10 years ago. Spring 2003. I was teaching at the University of Nouakchott. That year, I was the only American, the only Westerner, on campus, although I was later joined by a Canadian woman (Hi Louise!) and an American couple. I stood out, on the campus and in the city in general. A blonde American, wearing long skirts and heeled sandals, with 3 young children usually in tow–I was always surprised when taxi drivers remembered me, but in hindsight I was perhaps a bit clueless.
We’d discussed it, of course, between us as a family and with other expatriates during our weekly beach trips. Friends from Norway, England, Switzerland, and Oregon tended to be on one side (against), while the majority of the Americans tended to be for the potential invasion. I officially decided I thought it was a bad idea. I wanted to state that, so that I could avoid later saying, “I knew it at the time” and everyone else saying, “No you didn’t!” But it wasn’t all that clear-cut. We got our news very second-hand then. Not everyone even had a satellite dish. We personally had an antenna on the roof, often blown off by the hot desert winds. We got two stations: Mauritanian television (MTV) and a German station that broadcast everything twice, once in German and once in English. Our internet connection was usually non-existent, and we used to do something called “flash sessions” to get our email, since connection was over $4/minute. (This was only 10 years ago but I feel kind of like grandma telling the kids how she used to take a horse and buggy to school).
At the French school, another American family reported a case of bullying over nationalities. Their son was thrown up against a wall and threatened. It was for this reason we discussed it with our kids, although they had no problems, not then at that school.
At the University, there were signs of unrest. Once as I was leaving after a class, I saw a large group of young men waving the Iraqi flag and forming up a protest. They were gathering in the middle of a road down which I normally walked to catch a taxi. I turned and went the other way before they saw me, feeling that was wisdom. One of my students told me, “Listen, if your country invades Iraq, don’t come to class. If something happens and you’re already here, don’t worry. We’ll protect you. But it’s best if you don’t come.” The whole world seemed to be holding its breath.

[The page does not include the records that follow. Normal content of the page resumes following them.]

Relaxed structures: Fm-3m CaF2(110) on Pm-3m K3OI(110)

2 cells of CaF2(110) on 1 of K3OI(110), with [001] along [001]; the film is strained by −3.1% and −3.1% in the plane and +2.9% along its normal. The learned potential PET-MAD placed the film on the substrate, for up to three pairs of terminations. DFT then relaxed up to 6 Å on each side of the interface, with the rest of the substrate held and the rest of the film rigid, and the same atoms of each slab alone.

The interface (20 Ca, 40 F, 5 I, 15 K and 5 O atoms), relaxed in r2SCAN+rVV10:
85
Lattice="5.2581 0 0 0 7.4361 0 0 0 51.2" pbc="T T F"
K 2.627 5.526 6.614
K 0.001 3.362 8.177
O 2.624 3.775 8.241
I 0.002 7.195 8.196
K 2.625 1.714 9.867
K 2.626 5.486 10.165
K 0 0 11.89
O 2.629 0 11.89
I 0 3.718 11.89
K 2.629 1.859 13.749
K 2.629 5.577 13.749
I 0 0 15.608
K 0 3.718 15.608
O 2.629 3.718 15.608
K 2.629 1.859 17.467
K 2.629 5.577 17.467
K 0.002 0.021 19.318
O 2.631 0.008 19.326
I 0.002 3.679 19.282
K 2.633 5.47 21.02
K 2.634 1.657 21.407
K 0.006 3.456 22.905
O 2.635 3.757 22.86
I 0.003 7.298 23.29
K 2.632 5.492 24.556
F 1.29 5.234 26.742
F 3.97 5.234 26.743
F 1.3 1.537 26.806
F 3.959 1.536 26.806
Ca 0 3.352 26.943
Ca 0.001 7.146 26.858
Ca 2.63 1.521 28.696
Ca 2.63 5.25 28.707
F 1.291 7.092 28.748
F 3.968 7.092 28.748
F 1.297 3.397 28.781
F 3.961 3.397 28.781
F 1.34 1.524 30.704
F 3.919 1.524 30.704
Ca 0.001 3.386 30.742
F 1.341 5.248 30.709
F 3.918 5.248 30.709
Ca 0.001 7.104 30.725
Ca 2.63 1.527 32.679
F 1.29 3.386 32.679
F 3.969 3.386 32.679
Ca 2.63 5.245 32.679
F 1.29 7.104 32.679
F 3.969 7.104 32.679
F 1.34 1.527 34.652
F 3.919 1.527 34.653
Ca 0.001 3.386 34.653
F 1.34 5.245 34.652
F 3.919 5.245 34.653
Ca 0.001 7.104 34.653
Ca 2.63 1.527 36.626
F 1.29 3.386 36.626
F 3.969 3.386 36.626
Ca 2.63 5.245 36.626
F 1.29 7.104 36.626
F 3.969 7.104 36.626
F 1.34 1.527 38.599
F 3.919 1.527 38.6
Ca 0.001 3.386 38.6
F 1.34 5.245 38.599
F 3.919 5.245 38.6
Ca 0.001 7.104 38.6
Ca 2.63 1.526 40.553
F 1.288 3.385 40.582
F 3.974 3.385 40.581
Ca 2.63 5.244 40.553
F 1.288 7.103 40.582
F 3.974 7.103 40.581
F 1.335 1.524 42.525
F 3.922 1.525 42.524
F 1.335 5.242 42.525
F 3.922 5.243 42.524
Ca 0 3.384 42.619
Ca 0 7.102 42.619
Ca 2.63 1.524 44.363
Ca 2.63 5.242 44.363
F 1.342 3.382 44.548
F 3.919 3.383 44.544
F 1.342 7.1 44.548
F 3.919 7.101 44.544

The strained slab of Fm-3m CaF2(110) alone (20 Ca and 40 F atoms), relaxed in r2SCAN+rVV10:
60
Lattice="5.2581 0 0 0 7.4361 0 0 0 32" pbc="T T F"
F 1.293 1.52 7.116
F 3.97 1.52 7.116
F 1.293 5.239 7.115
F 3.97 5.239 7.116
Ca 0.003 3.379 7.28
Ca 0.003 7.098 7.281
Ca 2.632 1.521 9.034
Ca 2.632 5.239 9.033
F 1.298 3.38 9.124
F 3.966 3.38 9.124
F 1.298 7.098 9.124
F 3.966 7.098 9.124
F 1.342 1.521 11.064
F 3.919 1.522 11.064
Ca 0.002 3.381 11.093
F 1.342 5.239 11.064
F 3.919 5.24 11.064
Ca 0.002 7.098 11.093
Ca 2.631 1.523 13.04
F 1.291 3.381 13.039
F 3.97 3.381 13.039
Ca 2.631 5.241 13.04
F 1.291 7.099 13.039
F 3.97 7.099 13.039
F 1.341 1.522 15.012
F 3.92 1.522 15.013
Ca 0.001 3.382 15.013
F 1.341 5.24 15.012
F 3.92 5.24 15.013
Ca 0.001 7.1 15.013
Ca 2.631 1.523 16.986
F 1.291 3.381 16.986
F 3.97 3.381 16.986
Ca 2.631 5.241 16.986
F 1.291 7.099 16.986
F 3.97 7.099 16.986
F 1.341 1.522 18.959
F 3.92 1.522 18.96
Ca 0.001 3.382 18.96
F 1.341 5.24 18.959
F 3.92 5.24 18.96
Ca 0.001 7.1 18.96
Ca 2.631 1.521 20.913
F 1.289 3.38 20.942
F 3.975 3.38 20.941
Ca 2.631 5.239 20.913
F 1.289 7.098 20.942
F 3.975 7.098 20.941
F 1.335 1.52 22.886
F 3.923 1.52 22.884
F 1.335 5.238 22.886
F 3.923 5.238 22.884
Ca 0.001 3.379 22.979
Ca 0.001 7.097 22.979
Ca 2.631 1.519 24.723
Ca 2.631 5.237 24.723
F 1.343 3.377 24.909
F 3.919 3.378 24.904
F 1.343 7.095 24.909
F 3.919 7.096 24.904

Relaxed structures: Sc2Ge2Te5

One point defect at a time was put into Sc2Ge2Te5: Ge vacancy; Sc-on-Ge antisite; Ge-on-Te antisite (next to 6 Ge). The perfect cell has 36 atoms. Its lattice was held, and the atoms relaxed.

A neutral Ge vacancy in Sc2Ge2Te5 (P-3m1), 36-atom cell, relaxed in rev-vdW-DF2 (VASP):
{"group": "P3m1", "cell": {"a": 8.339, "c": 17.058}, "sites": [["Ge", "1c", "2/3", "1/3", 0.0843], ["Ge", "3d", 0.0054, 0.5027, 0.8984], ["Ge", "3d", 0.1641, 0.3282, 0.1013], ["Sc", "1b", "1/3", "2/3", 0.3138], ["Sc", "1b", "1/3", "2/3", 0.6873], ["Sc", "3d", 0.332, 0.166, 0.6868], ["Sc", "3d", 0.3365, 0.1682, 0.3169], ["Te", "1a", 0, 0, 0.2071], ["Te", "1a", 0, 0, 0.5962], ["Te", "1b", "1/3", "2/3", 0.0011], ["Te", "1c", "2/3", "1/3", 0.4081], ["Te", "1c", "2/3", "1/3", 0.7945], ["Te", "3d", 0.1669, 0.3337, 0.405], ["Te", "3d", 0.1688, 0.3375, 0.7937], ["Te", "3d", 0.3254, 0.1627, 0.9983], ["Te", "3d", 0.5011, 0.0022, 0.2064], ["Te", "3d", 0.5017, 0.0034, 0.596]]}

A neutral Sc-on-Ge antisite in Sc2Ge2Te5 (P-3m1), 36-atom cell, spin-polarized, relaxed in rev-vdW-DF2 (VASP):
{"group": "P3m1", "cell": {"a": 8.339, "c": 17.058}, "sites": [["Ge", "1c", "2/3", "1/3", 0.1003], ["Ge", "3d", 0.1677, 0.3355, 0.1038], ["Ge", "3d", 0.5015, 0.003, 0.9008], ["Sc", "1a", 0, 0, 0.8848], ["Sc", "1b", "1/3", "2/3", 0.3162], ["Sc", "1b", "1/3", "2/3", 0.6834], ["Sc", "3d", 0.3321, 0.1661, 0.6842], ["Sc", "3d", 0.3328, 0.1664, 0.3176], ["Te", "1a", 0, 0, 0.2058], ["Te", "1a", 0, 0, 0.5945], ["Te", "1b", "1/3", "2/3", 0.0013], ["Te", "1c", "2/3", "1/3", 0.4059], ["Te", "1c", "2/3", "1/3", 0.7951], ["Te", "3d", 0.1674, 0.3349, 0.4056], ["Te", "3d", 0.1685, 0.337, 0.7948], ["Te", "3d", 0.3228, 0.1614, 0.9972], ["Te", "3d", 0.5004, 0.0008, 0.5954], ["Te", "3d", 0.5016, 0.0032, 0.2049]]}

A neutral Ge-on-Te antisite (next to 6 Ge) in Sc2Ge2Te5 (P-3m1), 36-atom cell, relaxed in rev-vdW-DF2 (VASP):
{"group": "P-3m1", "cell": {"a": 8.339, "c": 17.058}, "sites": [["Ge", "1a", 0, 0, 0], ["Ge", "2d", "1/3", "2/3", 0.1024], ["Ge", "6i", 0.1531, 0.3062, 0.909], ["Sc", "2c", 0, 0, 0.3168], ["Sc", "6i", 0.0081, 0.504, 0.6866], ["Te", "2d", "1/3", "2/3", 0.3991], ["Te", "2d", "1/3", "2/3", 0.7949], ["Te", "3e", 0, 0.5, 0], ["Te", "6i", 0.1655, 0.331, 0.2053], ["Te", "6i", 0.1665, 0.3331, 0.5942]]}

We did invade, of course. The administration instantly declared a “Spring Holiday” and cancelled classes for a month. By the time I returned, somewhat warily, things were calm again on the streets of Nouakchott, after demonstrators had burned tires (why does that make a statement? it’s never made sense to me) and had some fun smashing a few random items.
I didn’t know then that 10 years after, I’d be back in Oregon, living in the green and grey again after those years in the heat and dryness and the days of blowing sand, comfortable again in jeans and boots. I didn’t know that my days would be spent with those whose lives began to be torn apart on that day, filled with death and destruction, loss of limbs, loss of daughters, husbands, aunts and cousins, best friends from childhood. The stories haunt me now; the woman running down the street carrying her toddler and realizing that the child had been shot and killed and what she was carrying was a corpse; the man betrayed by a colleague and kidnapped, stuffed in a trunk, riddled with bullets that left him paralyzed from the waist down; the children caught in cross-fire between 2 opposing armies and one panicking and running, running, into the street towards home and perceived safety while her agonized friend watched her die. These are stories of war, and are probably typical, although I don’t think they ever should be.
Why did they happen and what was accomplished? That is the question that I and apparently most of the media are asking. All week I have seen and heard news stories, many of them of the “where are they now?” variety. All of the stories are sad, although some of them have found some degree of closure. All carry terrible scars, mostly internal, psychological–whether they participated as American soldier or Iraqi civilian. My Iraqi friends are stoic, filled with black humor. I read of an appalling suicide rate amongst soldiers who survived the combat. And in the end, the why isn’t perhaps the most important part, but the how and where do we go now? I pray it is towards hope and healing, although there’s little in the history of this planet to inspire me.